*DOCUMENT EXCERPT*
*** Block opens ***

This is an automated email from the ASF dual-hosted git repository.
dbecker pushed a commit to branch master
in repository https://gitbox.apache.org/repos/asf/impala.git
The following commit(s) were added to refs/heads/master by this push:
new ce9b927d5 IMPALA-13599: Reduce the number of interactions with
alter_partition() HMS API
ce9b927d5 is described below
commit ce9b927d547ac4290275fede4843288bbf97a429
Author: Sai Hemanth Gantasala <[email protected]>
AuthorDate: Tue Dec 10 22:04:20 2024 -0800
IMPALA-13599: Reduce the number of interactions with alter_partition()
HMS API
Drop incremental stats and set/unset cached operations in Impala are
calling alter_partition() HMS API as many times as the number of
partitions in the table. This patch reduces these unnecessary
interactions by calling alter_partitions() HMS API to #partitions/500
times regardless of number of partitions, since we have a limit of 500
partitions per HMS RPC in bulkAlterPartitions().
Note: This doesn't change the number of ALTER_PARTITION events
generated by HMS. Once HIVE-27746 is included in the impala build, this
patch further benefits by generating #partitions/500 ALTER_PARTITIONS
events.
Testing:
- Added an end-to-end test to verify that HMS API is called only once.
Change-Id: I2f2f1d9637e8be9c931da0415a17dd0839637e4c
Reviewed-on: http://gerrit.cloudera.org:8080/22197
Reviewed-by: Impala Public Jenkins <[email protected]>
Tested-by: Impala Public Jenkins <[email protected]>
---
.../apache/impala/service/CatalogOpExecutor.java | 28 ++++++++++++----------
tests/custom_cluster/test_events_custom_configs.py | 23 ++++++++++++++++++
2 files changed, 38 insertions(+), 13 deletions(-)

*** Block closes ***

*EXERCISE REQUIREMENTS*
From the commit email, list the four labeled lines that stand between "Added an end-to-end test to verify that HMS API is called only once." and the line "---", giving each label with its value.

*SUPPLIED INFORMATION*
*** Block opens ***

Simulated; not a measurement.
{"material": "amorphous Ta₀.₆Ge₀.₄O₂.₃ on 4H-SiC", "family": "amorphous insulators on GaN and silicon carbide", "design": {"channel": "4H-SiC", "host": "Ta", "guest": "Ge", "share": 0.4, "nitrogen": 0}, "what": "one periodic stack of amorphous Ta₀.₆Ge₀.₄O₂.₃ and 4H-SiC(0001), with two interfaces", "formula": "Ta18C120Ge12H24O81Si120", "method": "Quenched from the melt with the learned potential PET-MAD, and partly relaxed in r²SCAN with the channel's inner planes held. The barriers use this stack's line-up, HSE06 edges for the channel, and dielectric-dependent PBE0 edges for the vibrating glass. The channel is two mirrored halves, whose backs are capped with hydrogen and face each other across a gap.", "check_against_measurements": {"summary": "Barriers for holes were compared with 18 photoemission values from three groups, mostly of simple oxides on GaN. A change of insulator within one group's values was 0.63 eV off, against 1.03 eV for predicting no change, but among the metal oxides alone it was hardly better than predicting no change. Barriers for electrons failed the same check (1.6 eV off, no better than no change), and oxynitrides, the interface's own dipole and the other properties are unchecked.", "properties": {"barrier for holes": {"bar": "missed, with an error in a change of 0.63 eV, where 0.5 was allowed and predicting no change gives 1.03", "least_change_taken_as_resolved": "0.65 eV"}}, "failed": {"barrier for electrons": "an error in a change of 1.63 eV, against a bar of 0.50 and 1.60 for predicting no change"}}, "known_limit": "Against 12 measured cases on GaN and SiC, ten of this method's conduction edges were within about 0.8 eV, as often high as low. MgO's was about 3 eV too low, and that of an oxide of Al and Ti 1.5 eV too high. So a change in the barrier for electrons between insulators was no better than predicting none.", "caveats": ["By our own rule, a cell is partly crystallised if its cations' strongest Bragg peak is over half a perfect crystal's. Glassy ones have 0.15 to 0.4 of it, and some lie between.", "The hybrid's gaps of these glasses can miss those of real films by about 2 eV either way. Silica's is 9.9 eV against a measured 8.9 (Afanas'ev and Stesmans, 2000), and MgO's barriers on GaN are 2.3 eV for holes and 0.1 for electrons, against a measured 1.2 and 2.8 (Supardan and colleagues, 2019)."], "quench_ps": 13.8, "partly_crystallised": false, "strongest_bragg_peak_of_the_cations": 0.27, "barriers_ev": {"electrons": 0.166, "holes": 2.955}, "r2scan_gap_at_one_k_point_ev": 1.435, "largest_force_left_ev_angstrom": 0.136, "structure_from_learned_potential": {"lattice_angstrom": [[9.228, 5.328, 0.0], [-9.228, 5.328, 0.0], [0.0, 0.0, 46.288]], "sites_fractional": [["Si", 0.001, 0.5039, 0.5907], ["Si", 0.1609, 0.8315, 0.5911], ["Si", 0.9925, 0.9973, 0.592], ["Si", 0.1677, 0.3389, 0.5923], ["Si", 0.3292, 0.6716, 0.5895], ["Si", 0.3308, 0.1678, 0.5932], ["Si", 0.4959, 0.5057, 0.5927], ["Si", 0.6644, 0.8344, 0.5911], ["Si", 0.4984, 0.0006, 0.5912], ["Si", 0.6662, 0.3301, 0.5935], ["Si", 0.8341, 0.6697, 0.5934], ["Si", 0.8312, 0.1649, 0.5916], ["C", 0.1633, 0.669, 0.5762], ["C", 0.3305, 0.0011, 0.5791], ["C", 0.1636,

*** Block closes ***

*WRITTEN RESPONSE*
- Change-Id: I2f2f1d9637e8be9c931da0415a17dd0839637e4c
- Reviewed-on: http://gerrit.cloudera.org:8080/22197
- Reviewed-by: Impala Public Jenkins <[email protected]>
- Tested-by: Impala Public Jenkins <[email protected]>